Syntax for Lookahead and Lookbehind in Grok Custom

2019-08-29 03:39发布

问题:

I'm trying to use a lookbehind and a lookahead in a Grok custom pattern and getting pattern match errors in the Grok debugger that I cannot resolve.

This is for archiving system logs.
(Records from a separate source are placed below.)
DFT results

crystal; symmetry; functional; remark; result
tetragonal Ru5Hf2B2As; P4/mbm, tetragonal; DFT (r2SCAN); -; "number of 4s electrons per arsenic atom in filled states 1.5; occupied As 4s band center relative to the Fermi level -12.72 eV; number of 4p electrons per arsenic atom in filled states 3.4; occupied As 4p band center relative to the Fermi level -5.16 eV"
triclinic C13H13AgN2O2S; P-1, triclinic; r²SCAN+rVV10; -; "energy above hull (E_hull) 230 meV atom⁻¹; energy of cohesion 4.86 eV per atom; density ρ 1.92 g/cm^3"
hexagonal GaCsGeO4; P63, hexagonal; DFT (r2SCAN); -; "density of states effective mass for electrons 0.39 m₀; effective DOS N_c (T = 300 K) 6.2e+18 per cm³; energy difference between the first and second conduction bands 1.68 eV; effective mass of holes 6.9 m₀; density-of-states mass m_d* for holes 18 m₀; VB effective density of states at 300 K 2e+21 per cm³"
tetragonal MnCs3Cl6; I4/mmm, tetragonal; r²SCAN+U+rVV10; -; "energy above hull (E_hull) 77 meV atom⁻¹; density ρ 3.18 g/cm^3"
In3NpF7; Cm; r²SCAN+U; -; "number of 5s electrons per indium atom in filled states 1.7; DOS-weighted average of E − E_VBM over occupied In 5s states -1.61 eV; number of 5p electrons per indium atom in filled states 0.6; DOS-weighted average of E − E_VBM over occupied In 5p states -3.22 eV; number of 6d electrons per neptunium atom in filled states 1.2; DOS-weighted average of E − E_VBM over occupied Np 6d states -5.39 eV"
WFe2Ni2; C2/m; r²SCAN + spin-orbit coupling; -; "magneto-crystalline anisotropy energy density K_MCA 2.48 MJ/m³; magnetocrystalline energy 0.46 meV per magnetic atom; anisotropy field 6.1 T; κ (magnetic hardness) 1.74; upper bound on (BH)_max 205 kJ/m³; spin part of the magnetisation 1.01 T"
YRhAl4; Cmcm; DFT (r2SCAN); metallic, and in good metals electrons carry most of the heat; "K/G 1.73; longitudinal speed of sound 6.19 km/s; transverse sound velocity 3.53 km/s; average sound speed v_avg 3.93 km/s; Θ_D 446 K; theoretical minimum κ_L 1.1 W m-1 K-1"
trigonal ZnTiN2 (zinc titanium nitride); P3m1, trigonal; r²SCAN shifted to the HSE06 gap; -; "refractive index n (λ → ∞) 3.03; electronic dielectric constant 9.16; 589 nm refractive index 3.41; static electronic birefringence 0.289; birefringence Δn at 589 nm 0.480; photon energy at which the direct absorption coefficient reaches 1 μm⁻¹ 2.49 eV"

I am currently trying to parse the postgrey application.

Given data such as:

2019-04-09T11:41:31-05:00 67.157.192.7 postgrey: action=pass, reason=triplet found, delay=388, client_name=unknown, client_address=103.255.78.9, sender=members@domain.com, recipient=person@domain.com

I'm trying to use the following to pull the string between "action=" and the comma immediately following it as the field "postgrey_action":

%{TIMESTAMP_ISO8601:timestamp} (?:%{SYSLOGFACILITY} )?%{SYSLOGHOST:logsource} %{SYSLOGPROG} (?<postgrey_action>(?<=action=).+?(?=\,))

I expect to see the following output:

{
  "program": "dhcpd:",
  "logsource": "66.146.192.67",
  "timestamp": "2019-04-09T11:41:31-05:00"
  "postgrey_action": "pass"
}

Instead, from the debugger, I receive "Provided Grok patterns do not match data in the input".

How can I properly make this lookbehind/lookahead work?

Edit: I should note that without the postgrey_action match at the end of the Grok pattern, the Grok Debugger runs and works as expected (using linux-syslog and grok-patterns).

Logstash version 6.3.2

回答1:

As a work around, I have resorted to modifying my syntax, using a custom patterns file, and referencing it in each filter using the patterns_dir directive.

Ex. My pattern:

POSTGREY %{TIMESTAMP_ISO8601:timestamp} (?:%{SYSLOGFACILITY} )?%{SYSLOGHOST:logsource} %{SYSLOGPROG} (action=)%{WORD:postgrey_action}(,) (reason=)%{DATA:postgrey_reason}(,) (delay=)%{NUMBER:postgrey_delay}(,) (client_name=)%{IPORHOST}(,) (client_address=)%{IPORHOST:postgrey_clientaddr}(,) (sender=)%{EMAILADDRESS:postgrey_sender}(,)

My filter:

    if "postgrey" in [program]  {
        grok {
        match => { "message" => "%{POSTGREY}"}
        patterns_dir => ["/etc/logstash/patterns"]
        overwrite => [ "message" ]
        }
    }

However, this workaround still does not answer my original question, which is, why did my initial approach not work?

Looking at the Oniguruma Regex documentation and the Grok filters documentation, it's not clear to me what is wrong with my original syntax or how a look-ahead/look-behind should be properly implemented with grok regex named capture. If it is not supported, it should not be documented as such.